## TASK INSTRUCTIONS:
Reproduce the material that follows exactly, with no line left out.

## SOURCE MATERIAL:
____________________
At the r2SCAN+D3(BJ) level, Mo2Se3Te [Imm2] (-1.5% biaxial strain in the (010) plane) shows a V/N of 21 Å³ per atom.
According to GGA-PBE, CuNiF4 [Cmmm] (-3% uniaxial strain along [100]) (remark: doubtful) has a V/N of 12 Å³ per atom.
According to PET-MAD-S 1.6 (machine-learned potential), LaAu3SiAl [P2/m] (-4.5% uniaxial strain along [100]) has a V/N of 19 Å³ per atom.
According to GFN1-xTB (tight binding), silicon carbide [R-3m] has a V/N of 12 Å³ per atom. As measured, SiC (R3m) has a volume of 10.35 Å³/atom (diffraction).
____________________
## TASK RESPONSE:
At the r2SCAN+D3(BJ) level, Mo2Se3Te [Imm2] (-1.5% biaxial strain in the (010) plane) shows a V/N of 21 Å³ per atom.
According to GGA-PBE, CuNiF4 [Cmmm] (-3% uniaxial strain along [100]) (remark: doubtful) has a V/N of 12 Å³ per atom.
According to PET-MAD-S 1.6 (machine-learned potential), LaAu3SiAl [P2/m] (-4.5% uniaxial strain along [100]) has a V/N of 19 Å³ per atom.
According to GFN1-xTB (tight binding), silicon carbide [R-3m] has a V/N of 12 Å³ per atom. As measured, SiC (R3m) has a volume of 10.35 Å³/atom (diffraction).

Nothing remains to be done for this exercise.